1. Beautiful OR visible (choose only one).
Here is the rose furthest away from the house that I only see if I go out to visit it:

Here, in contrast, is the rose right outside my bedroom window:

2. Delicious OR abundant (choose only one)
I love aubergines. Unctuous, velvety, and smoky, they're equally fabulous fried crisp and dredged with salt, or fried soft and mixed with cream. They're the doughnuts of the vegetable kindom. Here are mine:

Yep, that's them - both of them. Now I understand why they're called eggplants. Quail's eggplants in this case. But turn your eyes away from the 6oz harvest of aubergines and behold instead:

The Mighty Forest of Kale, just waiting to be steamed, boiled, eaten as an iron-rich salad or even, for a treat, rubbed with olive oil and baked until it turns into kale chips - a pathetic treat-like joke to play on anyone who has never tasted a proper fried snack.
3. Useful OR prolific (choose only one)
Here's the parsley, of which I might want lavish handfuls every day:

Here, on the other hand, is the salad burnett.

And we all know how many dinner parties have been ruined by a shortage of salad burnett.
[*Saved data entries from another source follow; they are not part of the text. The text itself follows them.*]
Calculations on Cd2WNbN4 in P-6m2 (pressure: 2.5 GPa) with DFT-PBEsol yield a theoretical band gap of 0.0 eV. With TPSS, we obtain for MgO in Pm-3m (pressure: 4 GPa) a theoretical band gap of 2.7 eV. Experimentally, MgO (Fm-3m) at ambient pressure has a band gap of 7.6 eV. With DFT-PBEsol, we obtain for Co2CuSi2 in R3m a theoretical band gap of 0.0 eV. With DFT-r2SCAN, we obtain for Sr2GeO2Te2 in C2/m (pressure: 3 GPa) a theoretical band gap of 0.9 eV. With DFT-r2SCAN, we obtain for Ni5Mn2Sb in I4/mmm a theoretical band gap of 0.0 eV. With LAK, we obtain for In2Ga2Se3S in Fmm2 a theoretical band gap of 0.3 eV. With evGW0@r2SCAN, we obtain for Ga2SbP in Pmc2_1 a theoretical band gap of 1.0 eV. With PBEsol+DMFT, we obtain for VZnBi in I4/mmm a theoretical band gap of 0.0 eV. With rMS-RPBEl, we obtain for Fe4PdAl5 in P4/mmm a theoretical band gap of 0.0 eV. With DFT-HSE06, we obtain for stannite Cu2CdSnS4 a theoretical band gap of 1.2 eV. In experiments on it, the band gap is 1.29 eV (stannite, direct). With DFT-HSE06, we obtain for CaBi2TiO6 in R3 (pressure: 16 GPa) a theoretical band gap of 3.8 eV. Calculations on MnP-type PdSn (ε_[100] = +1.5%, uniaxial) with vdW-DF2 yield a theoretical band gap of 0.0 eV. As measured, unstrained PdSn (B31, Pnma) has a band gap of 0 eV (a metal, no gap). With B3PW91, we obtain for TeOBr4 in I4/m (on the lattice of WOBr4) a theoretical band gap of 1.3 eV. Calculations on BiOF in R-3m (on the lattice of HoOF) with DFT-HSE06 yield a theoretical band gap of 3.9 eV. Experimentally, unstrained BiOF (P4/nmm) has a band gap of 3.64 eV. Calculations on Bi3S4 in R-3m (+0.8% equibiaxial strain in (0001)) with HSE06+D3(BJ) yield a theoretical band gap of 0.0 eV. Calculations on Sr2BiNbO6 in C2/m (at the lattice parameters of Ba2BiNbO6) with DD-RSH-CAM yield a theoretical band gap of 3.7 eV. Calculations on Sn3Ge12Pb in P3m1 (+0.5% uniaxial strain along [11-20]) with DFT-PBEsol yield a theoretical band gap of 0.0 eV. Calculations on AuSnSb in F-43m with sX-LDA yield a theoretical band gap of 0.0 eV. Calculations on HfPd7 in Fm-3m (at 6 GPa) with DFT-HSE06 yield a theoretical band gap of 0.0 eV. With SCAN, we obtain for Sc2SbS in R-3m (at the lattice parameters of Sc2BiS) a theoretical band gap of 0.0 eV. With revPBE0, we obtain for SrAu2GeS4 in I222 a theoretical band gap of 2.2 eV. With HSE06@PBE, we obtain for RbYS2 in R-3m ([11-20], [0001] shear strain component = +2.4%) a theoretical band gap of 3.4 eV. Experiment gives RbYS2 (R-3m) a band gap of 4.04 eV (doped, band edge in photoluminescence excitation). With DFT (LDA), we obtain for W6PtAl in Pm-3 a theoretical band gap of 0.0 eV. Calculations on CsMnO2 in Fd-3m with DFT-HSE06 yield a theoretical band gap of 0.0 eV. Calculations on CoPtNi3Al3 in Amm2 (+0.5% biaxial strain in the (010) plane) with BEEF-vdW yield a theoretical band gap of 0.0 eV. Calculations on Sc2Si3Ge in Pm with r2SCAN+SOC yield a theoretical band gap of 0.0 eV. With DFT-r2SCAN, we obtain for TiPt4Cu in F-43m (at the lattice parameters of TiCo4Cu) a theoretical band gap of 0.0 eV. With DFT (LDA), we obtain for C14H8Fe2N6O4S4 in P-1 (pressure: 4 GPa) a theoretical band gap of 0.7 eV. With DFT-r2SCAN, we obtain for CoNi4Au3 in Cmmm a theoretical band gap of 0.0 eV. With r2SCAN+D3(BJ), we obtain for C10H18 in P2_1/c a theoretical band gap of 6.6 eV. Calculations on Sc6PBi5 in C2/m with DFT-HSE06 yield a theoretical band gap of 0.0 eV. With DFT-r2SCAN, we obtain for Zr2PtNiSi4 in Cmc2_1 (+2.25% biaxial strain in (001), no Poisson relaxation) a theoretical band gap of 0.0 eV.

First-principles data

Calculations on a neutral Pd-on-Ga antisite in Mg3Y3PdGa2 (P31m) (27-atom cell) with PBEsol yield a near-Fermi-level density of states (DOS, window half-width ≈ 0.4 eV) of 0.764 states/eV per atom.
With HISS, we obtain for Y substituting for Nb (7-fold site) in Nb5Se4 (I4/m) (1 in 15) a near-Fermi-level density of states (DOS, window half-width ≈ 0.4 eV) of 0.367 states/eV per atom.
With HSE06, we obtain for Ru$_3$WNi$_2$Cu$_2$Al$_8$ (Fmmm, orthorhombic) a near-Fermi-level density of states (DOS, window half-width ≈ 0.4 eV) of 0.349 states/eV per atom.
Calculations on a neutral magnesium-on-palladium antisite in Mg$_3$Pd (P6$_3$cm, hexagonal) (supercell of 24 atoms) with MS-PBEl yield a near-Fermi-level density of states (DOS, window half-width ≈ 0.4 eV) of 0.394 states/eV per atom.
With PBEsol, we obtain for a neutral platinum vacancy defect (site 4 of 4) in Pt$_4$NiCuAl$_9$ (P1, triclinic) (supercell of 45 atoms) a near-Fermi-level density of states (DOS, window half-width ≈ 0.4 eV) of 0.447 states/eV per atom.
With HSE06, we obtain for Ca$_2$CoPtN (P4/mmm, tetragonal) (remark: doubtful: a missing or small moment may come from starting with too little spin, or none) a near-Fermi-level density of states (DOS, window half-width ≈ 0.4 eV) of 0.255 states/eV per atom.
With PBEsol, we obtain for NbCr$_2$Mn$_3$Ru$_6$ (C2/m, monoclinic) a near-Fermi-level density of states (DOS, window half-width ≈ 0.4 eV) of 0.955 states/eV per atom, a DOS spin polarization near E$_F$ of 55.95 %, a largest local spin magnetic moment μ$_{spin}$ of 3.138 μ_B and a NbMnRu$_2$–CrMnRu$_2$ mixing energy (P4/mmm endmembers as reference) of 10.79 meV/atom.
Calculations on InBi$_2$Se$_4$ (Pbam, orthorhombic) with PBEsol yield a near-Fermi-level density of states (DOS, window half-width ≈ 0.4 eV) of 0.292 states/eV per atom.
DFT results

W₂VGe₃Si₃ in I4mm, (110) slab, 6.8 Å film by HSE06 => work function 4.27 eV
Pd₂RuHf₃, (110) surface slab, about 9 Å thick, with Rh for the outermost Pd by r²SCAN => work function 4.11 eV
NiRhLaSi₂ in P4/nmm, (100) slab, 8.2 Å film by vdW-DF-cx => work function 4.07 eV
Au6CuIn2 in P42/mnm, (001) surface, 8.0 Å film by PBEsol => work function 4.67 eV
CrAg₂O₂, (10-10) surface slab, about 10 Å thick, with Cu for the outermost Ag by HSE06 => work function 4.92 eV
Hf2Ti2N3 in C2/m, (001) surface, 10.1 Å film by r2SCAN+rVV10+SOC => work function 3.59 eV
Zn₃Sr in Pmmn, (100) slab, 4.3 Å film by HISS => work function 3.17 eV
PdPt₄Ti₅ in P4/mmm, (110) slab, 3.9 Å film by r²SCAN => work function 4.14 eV
Fe₂YGe₂ in I4/mmm, (100) slab, 7.9 Å film by HISS (remark: doubtful) => work function 4.29 eV
Mo₅Ta₄ in I4/mmm, (110) slab, 13.6 Å film by HSE06 => work function 4.74 eV
Sr2Cu in Pnma, (010) surface, 8.6 Å film by PBEsol => work function 2.75 eV
Cu₂LaMg, (10-10) surface slab, about 8 Å thick, with Au for the outermost Cu by PBEsol => work function 3.44 eV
Pd2Si (space group P-62m), Mn substituting for Si (site 1 of 2), 11.1% Mn / r2SCAN / lattice constant a 6.474 Å / lattice constant c 3.554 Å / mean distance from the doped site to its 9 nearest neighbours 2.569 Å / change in volume per atom 1.618 %
CrMn3S6 (space group R-3, #148) / PBEsol / lattice constant a 5.675 Å / lattice constant c 15.96 Å
Mg4IrCu (space group I422, #97), silver at the magnesium position, 1 of 32 replaced / r2SCAN / lattice constant a 6.329 Å / lattice constant c 5.367 Å / mean distance from the doped site to its 15 nearest neighbours 3.115 Å / change in volume per atom -0.324 %
β-Ba2TiO4, erbium at the titanium position, 1 of 4 replaced / PBEsol / lattice constant a 6.079 Å / lattice constant b 7.570 Å / lattice constant c 12.12 Å / mean distance from the doped site to its 4 nearest neighbours 2.071 Å / change in volume per atom 0.840 %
Computed values

r2SCAN+rVV10 run on bare, unpassivated amorphous InGaZnO₄, surface Zn atom (bonded to 3 O; 3.0 Å below the surface's top heavy atom) (remark: one small patch, and a learned potential made the glass) finished: min. Zn-O bond distance = 1.89 Å, max. Zn-O bond distance = 1.96 Å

First-principles data

Task: estimate the r2SCAN+rVV10 result for a (111) slab in vacuum with 5 cation layers cleaved from bulk cubic HfO2 (space group P-43m) (at -3% biaxial strain, bare, held to its symmetry) (remark: not checked against measurements).
Answer: in-plane stress along the cell's 6.95 Å edge (of the equally strained bulk crystal, positive if tensile) -7.73 GPa, in-plane stress perpendicular to the cell's 6.95 Å edge (of the equally strained bulk crystal, positive if tensile) -7.75 GPa and in-plane shear stress magnitude along the cell's 6.95 Å edge (of the equally strained bulk crystal) 0.02 GPa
Compound & Case & Theory & Remark & Effective correlation energy U (charge 0) [eV] \\
\hline
interstitial H near the interface of amorphous HfO2 on amorphous SiO2 & 2.5 Å into the amorphous SiO2 from interface 2, bonded to 1 O at charge +1, bonded to 1 Si at charge -1 & HISS & one site in one model; includes a wider rearrangement of the stack; the H stays a proton, with its electrons on the stack's own atoms; not converged with the cell's size; the same calculation in HSE06 missed its lab check & -2.53 \\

Calculated properties

Task: estimate the scalar-relativistic CCSD(T) result for the nickel–rubidium neutral-atom pair in isolation (lowest electronic state found, relative to the separate atoms) (remark: not checked against measurements).
Answer: interaction energy (0.8 Å apart) 300.9 eV, interaction energy (0.9 Å apart) 174.6 eV, interaction energy (1 Å apart) 105.1 eV, interaction energy (1.1 Å apart) 64.84 eV, interaction energy (1.2 Å apart) 40.38 eV and interaction energy (1.3 Å apart) 25.04 eV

Calculated properties

DFT-r2SCAN run on AlIn₆P₄As₃ (No. 8), neutral antisite As on the P sublattice (site 4 of 4), 42-atom cell, from the pure elements finished: formation enthalpy = 0.06 eV
DFT-HSE06 run on ordered AlP₀.₂₅As₀.₇₅ (112̄0) surface (No. 156), 4.0 Å film finished: average distance from each atom to its closest neighbor = 2.358 Å, vertical distance between the film's topmost and bottommost nuclei = 2.458 Å, separation of the closest pair of atoms = 2.292 Å
DFT-HSE06 run on ordered Si₂Se₀.₇₅S₀.₂₅ (No. 8) (remark: doubtful: it includes the strain energy of another functional's geometry) finished: ΔH_mix relative to Si₂Se (Cmcm) and Si₂S (Cmcm) = -0.058 meV per atom
DFT-HSE06 run on Ru₃MoTi₄ (No. 123), Nb-for-Ti substitution (next to 8 Ru), 1 in 16 finished: density of electronic states g(E) within roughly 0.4 eV on either side of the Fermi level = 0.425 states/eV per atom
HISS run on Ta3WMn2, (101) film, about 12 Å thick ({310} on the underlying cubic axes), with Fe for the outermost Mn finished: calculated band-gap energy = 0.00 eV
DFT-HSE06 run on AuMn₂C (No. 166) finished: calculated band-gap energy = 0.00 eV
DFT-r2SCAN run on SnCu₂Sc₂ (101) surface (No. 127), 6.2 Å film finished: average distance from each atom to its closest neighbor = 2.544 Å, vertical distance between the film's topmost and bottommost nuclei = 5.409 Å, separation of the closest pair of atoms = 2.381 Å
M06-SX run on Ti2Cr2GaS8 (Imm2), Se substituting for S (next to 2 Cr, 1 Ga and 1 Ti), 1 in 16 finished: net spin magnetic moment per cell = 14 μ_B, max. atomic spin moment m_s = 3.163 μ_B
When the (221) cubic ordered W0.25Mo0.75 surface [Fm-3m, No. 225] is calculated with r2SCAN meta-GGA, the specific surface energy is 3.3 J/m2.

None.
To be fair, salad burnett is a harmless addition to any mixture of fresh green leaves. Cos, rocket, spinach and butterhead, for example. But there's a problem with that recipe. Here they all are as of today:

I'm deep in the dreaming season. It's harder to imagine a glorious summer of blooms, bulbs and bulging trugs when the reality isn't covered in snow, but I'm trying.